Kering Chief Executive Officer Francois-Henri Pinault has rejected calls to dispose of the sportswear unit in the past, telling Bloomberg in February that he was “very confident that we will be able to continue to turn around Puma.”
Yet, the gap to market leaders Nike Inc. and Adidas AG has widened since Kering first invested in 2007 amid competition from faster-growing rivals such as Under Armour Inc. Puma cut its full-year outlook in May, forecasting a slump in earnings because of the strengthening dollar. And on Tuesday, it sold Swedish footwear maker Tretorn to Authentic Brands Group.
“Kering management has historically been pragmatic about asset disposals,” Chauvet said.

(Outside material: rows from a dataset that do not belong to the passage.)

DFT results

Compound; Space group; System; Functional; Remark; Result; measured
Co6 Mn1 Sn3 Zr2; Immm; -; DFT-r2SCAN; -; magnetic moment per atom 0.75 μB per atom; -
Ba1 Mg1 Se2; P6₃/mmc; -; DFT-HSE06; -; calculated bandgap energy 2.58 eV; -
Hf1 O2; Pmn2₁; sheared by +3.38% between the [100] and [010] axes; evGW0@PBEsol; -; calculated minimum direct band gap 6.105 eV; unstrained Hf1 O2 (monoclinic, P21/c): smallest direct gap = 5.61 eV (powder, 300 K, diffuse reflectance)
Au1 Mg2 Pt1 Sb2; P4̄m2; -; DFT-HSE06; -; DOS near EF (about ±0.4 eV) 0.264 states/eV per atom; -
Ni2CuGa3; P-3m1; -; SCAN; doubtful: it includes the strain energy of another functional's geometry; E_form -0.26 eV per atom; -
Cu2 Ge1 Te4 Zn1; I4̄2m; uniaxial strain ε = -1.5% along [110]; DFT-PBEsol; -; "energy relative to the unstrained structure 1.250 meV atom⁻¹; uniaxial stress (tension positive) -0.976 GPa"; -
As2 Au1 Li1; C2/m; -; r2SCAN+rVV10; doubtful: it includes the strain energy of another functional's geometry; E_form -0.31 eV per atom; -
Fe9Ge; C2/m; -; PBEsol+DMFT; -; "largest long-lived d-shell local moment in the paramagnetic state 2.248 μ_B; largest instantaneous d-shell magnetic moment 2.567 μ_B"; -
Pt1 Te1; R3̄m; -1.6% isotropic strain within the (0001) plane; optB88-vdW; without LO-TO splitting; maximum zone-center phonon frequency (no LO-TO splitting) 167 cm-1; Pt1 Te1 (R-3m): highest zone-centre phonon = 185.1 cm⁻¹ (film, Raman)
Hf2CS MAX phase; P63/mmc; -; DFT-HSE06; doubtful: it includes the strain energy of another functional's geometry; E_form -1.47 eV per atom; -
N2 Sn1 Y1; R3̄m; -; PET-OMat-S (machine-learned potential); -; "elastic stiffness constant C44 46.56 GPa; isotropic Poisson ratio (VRH) 0.305; polycrystalline longitudinal sound velocity 5.758 km s⁻¹; speed of sound (shear waves, polycrystal) 3.048 km s⁻¹; Debye temperature (elastic) 411.2 K"; -
NbW3; Immm; -; DFT (LDA); -; "DOS near EF (about ±0.2 eV) 0.402 states/eV per atom; ⟨vF⟩ 7.731 10⁵ m/s"; -
KRbO; P4/nmm; -; DFT-HSE06; -; lowest zone-center optical phonon frequency (negative if imaginary) -51.07 cm-1; -
Mg2Zn2SO3; Cm; -; DFT-r2SCAN; -; calculated bandgap energy 1.45 eV; -
W2Ni4Al3Ge3; I4/mmm; -; DFT-PBEsol; without LO-TO splitting; maximum zone-center phonon frequency (no LO-TO splitting) 320 cm-1; -
Mo1 N2 Ti2 V1; Imm2; -; PET-OMAD-S (machine-learned potential); -; atomic volume 11.6 Å3/atom; -
Cu2 Mg1 Se1 Sn1 Te3; Cm; -; PET-MAD-S 1.6+D3(BJ) (machine-learned potential); -; "Hill shear modulus 18.29 GPa; Hill Young's modulus EH 48.97 GPa; isotropic Poisson ratio (VRH) 0.339; polycrystalline longitudinal sound velocity 3.711 km s⁻¹; speed of sound (shear waves, polycrystal) 1.832 km s⁻¹; Debye temperature (elastic) 201.9 K"; -
Ag1 Ge1 Hg1 Na1 S1 Se3; P1; -; DFT-PBEsol; -; atomic volume 25.8 Å3/atom; -
F6 Rb2 Ti1; Fm3̄m; -; DFT-r2SCAN; -; "strong-absorption onset (α = 10 μm⁻¹) 5.835 eV; reflectance (589 nm) 4.644 %; refractive index at 589 nm 1.549; extinction coefficient k at 589 nm 0.000; refractive index at 193 nm 1.266"; -
Al1 As1 Bi4 In4; R3m; -; r2SCANh+SOC; doubtful: the gap is so narrow that the bands may be crossed or inverted; calculated minimum direct band gap 0.207 eV; -
CrB-type NbB; Cmcm; -; MS-B86bl; -; atomic volume 11.4 Å3/atom; volume = 11.39 Å³/atom (diffraction)
Ga4 N1 P3; Pm3̄m; -; DFT-r2SCAN; -; "volumetric mass density 5.300 g cm⁻³; average nearest-neighbor distance ⟨dNN⟩ 2.472 Å; lattice constant a 4.944 Å; mean separation ⟨d⟩ between nitrogen and its 6 closest neighbors 2.472 Å; mean separation ⟨d⟩ between phosphorus and its 6 closest neighbors 2.472 Å"; -
Hf2Mn3Ga; R-3m; -; DFT-HSE06; -; "elastic stiffness constant C33 251.0 GPa; elastic stiffness constant C44 75.13 GPa; isotropic Poisson ratio (VRH) 0.314; polycrystalline longitudinal sound velocity 4.974 km s⁻¹; speed of sound (shear waves, polycrystal) 2.592 km s⁻¹; Debye temperature (elastic) 354.5 K"; -
ordered Sn₀.₂₅Si₀.₇₅; Imm2; -; GFN1-xTB (tight binding); without LO-TO splitting; maximum zone-center phonon frequency (no LO-TO splitting) 459 cm-1; -
Pd1 Pt1 Ru1 Ti1; Pmmm; -; DFT-r2SCAN; -; "dimensionless electron–phonon coupling λel-ph 0.428; mean free path of electrons at room temperature 5.014 nm"; -
Mo2IrAl9; P312; -; DFT-PBEsol; -; atomic volume 14.9 Å3/atom; -
Ge3 Hf1 N8 Si2; C2/m; -; SevenNet-l3i5 (machine-learned potential); -; "Hill shear modulus 135.1 GPa; Hill Young's modulus EH 334.8 GPa; largest normal-mode wavenumber at the simulation cell's Brillouin-zone center 830.9 cm-1; formation energy referenced to the R3̄m phases of Si₃Ge₃N₈ and Hf₃Ge₃N₈ 92.54 meV atom⁻¹; isotropic Poisson ratio (VRH) 0.239; polycrystalline longitudinal sound velocity 7.746 km s⁻¹"; -
Ge2MnSe4; R-3m; -; r2SCAN+rVV10; -; E_form -0.43 eV per atom; -
CrMn2Ru; Fm-3m; -; WC; doubtful; "DOS near EF (about ±0.2 eV) 0.603 states/eV per atom; ⟨vF⟩ 2.121 10⁵ m/s; near-EF spin polarization 75.13 %; largest local magnetic moment (spin contribution) 3.220 μ_B"; -
Ti1 V4 W1; F4̄3m; -2% isotropic strain within the (001) plane; PBEsol+DMFT; -; "largest long-lived d-shell local moment in the paramagnetic state 0.198 μ_B; largest instantaneous d-shell magnetic moment 1.861 μ_B; effective mass enhancement 1.183"; -
Br2 Cl1 Cs3; Cmcm; -; DD-r2SCANH; -; calculated bandgap energy 7.50 eV; -
CaNiSn3; I4mm; -; HISS+SOC; -; atomic volume 23.4 Å3/atom; -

Disposing of Puma and the rest of the sportswear division via a spinoff, sale to a trade buyer or private-equity transaction would “create a pure-play luxury group and justify a re-rating in our view.”
Puma has a valuation of 2.4 billion euros ($2.7 billion), based on a peer group multiple of 15.8 times estimated 2016 earnings, according to Chauvet.
The shares rose 2.4 percent to 145.9 euros at 11:35 a.m. in Frankfurt, giving the Herzogenaurach, Germany-based company a market value of 2.2 billion euros.
Spokeswomen for Kering could not immediately be reached for comment.